What: December was another tough month for Oceaneering International (OII -1.11%). The company's stock sank by double digits.

So what: The main factor weighing down Oceaneering and a bevy of other energy companies last month was the price of oil. The global crude oil benchmark fell 16% for the month to just over $37 per barrel. That's well below the break-even price for many new offshore developments, some of which need oil at $75 a barrel and above to be economically feasible.

With oil prices continuing to grow weaker, oil companies are being forced to think long and hard before making a final investment decision on new oil projects. Not only that, but with oil as low as it is, many companies are cutting out any costs that aren't 100% necessary. That's leading to a significant reduction in earnings for companies working in the offshore space. Oceaneering already missed its initial fiscal 2015 earnings estimates and it expects its fiscal 2016 earnings will be even lower because its customers continue to reduce offshore activities.

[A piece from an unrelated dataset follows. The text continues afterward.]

17.2}], "NH3*": [{"step": "NH3* → NH3(g)", "rev-vdW-DF2": [1.3, 1.3, 2.8, 4.9, 6.5], "r²SCAN+rVV10": [1.48, 1.48, 0.9, 3.4, 5.2], "optB88-vdW": [1.28, 1.28, 3.1, 5.2, 6.7], "RPBE": [0.74, 0.74, 8.8, 9.9, 10.7], "log10_prefactor": 16.4}, {"step": "NH3* + O* → NH2* + OH*", "rev-vdW-DF2": [0.56, 1.03, 2.9, 4.5, 5.7], "r²SCAN+rVV10": [0.54, 1.13, 1.8, 3.6, 4.9], "optB88-vdW": [0.59, 1.02, 3.0, 4.6, 5.8], "RPBE": [0.64, 0.96, 3.6, 5.1, 6.2], "bonds_at_the_saddle": "N–H 1.41 Å, H–O 1.12 Å", "log10_prefactor": 13.6}, {"step": "NH3* → NH2* + H*", "rev-vdW-DF2": [0.3, 1.32, 0.7, 2.7, 4.2], "r²SCAN+rVV10": [0.25, 1.41, -0.3, 2.0, 3.6], "optB88-vdW": [0.33, 1.33, 0.5, 2.6, 4.1], "RPBE": [0.44, 1.38, 0.0, 2.2, 3.8], "bonds_at_the_saddle": "N–H 1.66 Å", "log10_prefactor": 14.3}], "(MeCp)*": [{"step": "(MeCp)* → cyclo[C(CH2)CHCHCHCH]* + H*", "values": "as above"}, {"step": "(MeCp)* + O* → cyclo[C(CH2)CHCHCHCH]* + OH*", "rev-vdW-DF2": [-0.23, 1.1, 2.5, 4.3, 5.6], "r²SCAN+rVV10": [-0.33, 1.15, 2.0, 3.9, 5.2], "optB88-vdW": [-0.18, 1.11, 2.4, 4.3, 5.5], "RPBE": [-0.12, 1.13, 2.2, 4.0, 5.4], "bonds_at_the_saddle": "C–H 1.46 Å, H–O 1.13 Å", "log10_prefactor": 14.0}], "chd*": [{"step": "chd* → cyclo[CH2CHCHCHCHCH]* + H*", "rev-vdW-DF2": [-0.48, 0.44, 9.2, 9.8, 10.3], "r²SCAN+rVV10": [-0.6, 0.4, 9.6, 10.2, 10.6], "optB88-vdW": [-0.42, 0.53, 8.2, 9.0, 9.6], "RPBE": [-0.35, 0.56, 7.9, 8.8, 9.4], "bonds_at_the_saddle": "C–H 1.48 Å", "log10_prefactor": 13.7}, {"step": "chd* → chd(g)", "rev-vdW-DF2": [2.53, 2.53, -7.9, -3.2, 0.0], "r²SCAN+rVV10": [2.96, 2.96, -12.5, -7.0, -3.3], "optB88-vdW": [2.38, 2.38, -6.3, -1.9, 1.1], "RPBE": [0.81, 0.81, 10.5, 11.9, 12.9], "log10_prefactor": 19.0}]}, "the_precursor_alone": {"about": "One dose and purge of the precursor on the clean face at 400 °C, in rev-vdW-DF2's simulation.", "gases_given_off_less_taken_up_per_nm2": {"H2(g)": 6.2, "Ir(MeCp)(chd)(g)": -1.7, "C6H6(g)": 0.58}, "left_on_each_nm2": {"CCHCHCHC*": 2.6, "CCHCHC*": 0.81, "C*": 0.58}, "one_of_its_routes": "Ir(MeCp)(chd)(g) → Ir(s) + C6H6(g) + CCHCHCHC* + 3 H2(g) + C*", "steps": [{"step": "Ir(MeCp)(chd)(g) → Ir(MeCp)(chd)*", "values": "as above"}, {"step": "Ir(MeCp)(chd)* → Ir(chd)* + (MeCp)*", "values": "as above"}, {"step": "Ir(chd)* → Ir(cyclo[CH2CHCHCHCHCH])* + H*", "values": "as above"}, {"step": "Ir(cyclo[CH2CHCHCHCHCH])* → Ir* + cyclo[CH2CHCHCHCHCH]*", "values": "as above"}, {"step": "cyclo[CH2CHCHCHCHCH]* → C6H6* + H*", "values": "as above"}, {"step": "(MeCp)* → cyclo[C(CH2)CHCHCHCH]* + H*", "values": "as above"}, {"step": "cyclo[C(CH2)CHCHCHCH]* → cyclo[C(CH)CHCHCHCH]* + H*", "values": "as above"}, {"step": "C6H6* → C6H6(g)", "rev-vdW-DF2": [2.29, 2.29, -6.0, -1.8, 1.1], "r²SCAN+rVV10": [2.73, 2.73, -10.8, -5.8, -2.3], "optB88-vdW": [2.04, 2.04, -3.4, 0.3, 2.9], "RPBE": [0.5, 0.5, 13.0, 13.1, 13.1], "log10_prefactor": 18.3}, {"step": "cyclo[C(CH)CHCHCHCH]* → cyclo[C(C)CHCHCHCH]* + H*", "values": "as above"}, {"step": "cyclo[C(C)CHCHCHCH]* → cyclo[C(C)CCHCHCH]* + H*", "values": "as above"}, {"step": "cyclo[C(C)CCHCHCH]* → CCHCHCHCC*", "values": "as above"}, {"step": "CCHCHCHCC* → CCHCHCHC* + C*", "values": "as above"}, {"step": "2 H* → H2*", "times": "3", "values": "as above"}, {"step": "H2* → H2(g)", "times": "3", "values": "as above"}, {"step": "Ir* → Ir(s)", "values": "as above"}]}, "by_thermodynamics": {"about": "Each reactant's most favourable overall reaction by itself or with the film, whatever its rate, among the calculated solids and this network's gases, by rev-vdW-DF2's free energy at 300 °C.", "Ir(MeCp)(chd)": {"reaction": "Ir(MeCp)(chd)(g) → Ir(s) + 33/4 C(s) + 15/4 CH4(g)", "electronic energy, and free energy at 200, 300 and 400 °C with each gas at 1 bar, in eV": {"rev-vdW-DF2": [-5.45, -7.22, -7.55, -7.87], "r²SCAN+rVV10": [-5.63, -7.41, -7.73, -8.05], "optB88-vdW": [-5.64, -7.41, -7.74, -8.06], "RPBE": [-4.45, -6.23, -6.56, -6.87]}, "agreement": "The functionals agree on the sign at 300 °C, where they differ by up to 1.18 eV, or 16% of its mean size."}, "O2": {"reaction": "Ir(s) + O2(g) → IrO2(s)", "electronic energy, and free energy at 200, 300 and 400 °C with each gas at 1 bar, in eV": {"rev-vdW-DF2": [-2.81, -1.81, -1.61, -1.41], "r²SCAN+rVV10": [-2.98, -1.98, -1.78, -1.58], "optB88-vdW": [-3.06, -2.06, -1.87, -1.67], "RPBE": [-1.8, -0.8, -0.61, -0.41]}, "agreement": "The functionals agree on the sign at 300 °C, where they differ by up to 1.26 eV, or 86% of its mean size."}, "NH3": {"reaction": "NH3(g) → 3/2 H2(g) + 1/2 N2(g)", "electronic energy, and free energy at 200, 300 and 400 °C with each gas at 1 bar, in eV": {"rev-vdW-DF2": [0.84, -0.01, -0.12, -0.24], "r²SCAN+rVV10": [0.99, 0.14, 0.03, -0.09], "optB88-vdW": [0.77, -0.08, -0.19, -0.31], "RPBE": [0.8, -0.05, -0.16, -0.28]}, "agreement": "The functionals disagree on the sign at 300 °C, where they differ by up to 0.22 eV, or 176% of its mean size."}}, "decomposition_in_the_gas": {"method": "Single points in Gaussian bases in our DFT code, on PBE0-D3(BJ) structures, for the single steps that a search with the learned potential OrbMol-v2 found likeliest. Saddles have transition-state theory's rates, and bonds that break without one a ceiling, from rejoining at every collision. The rates are for 10 Pa of the vapour in 100 Pa of N2, and are forward ones alone, so less is lost where the products rejoin. Surfaces, chains and routes of several steps aren't counted, and can be far faster. Against 5 measured rates of silanes' and aluminium alkyls' eliminations at high pressure, the rates were off by a mean factor of 18.1 in ωB97M-V, 19.8 in PBE0-D3(BJ) and 86.0 in r²SCAN-D4. As free-energy barriers, in ωB97M-V, 8 differences between them of over 0.2 eV (0.68 on average) were 29% off, and 100% had the right sign. So ωB97M-V missed our pass mark (tenfold, with differences under 50% off and 85% right in sign). No transition metal's rate was checked, nor the slowing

This clearly isn't an Oceaneering-specific issue, with offshore peer Helix Energy Solutions Group (HLX -0.56%) offering a similarly somber view. Helix CEO Owen Kratz said in the company's last earnings report that "industry conditions continue to remain challenging and we expect Q4 results to be affected by ... a continuation of the weak industry environment." Unfortunately for Helix and Oceaneering, oil prices have only grown weaker since those comments were made, suggesting that offshore activity could be even lighter than both had initially feared.

Now what: The weaker oil prices get, the worse it will be for the offshore sector. That's why we're seeing so much pressure on Oceaneering's stock price, because it would appear that the company's initial earnings view for 2016 will again prove to be too optimistic.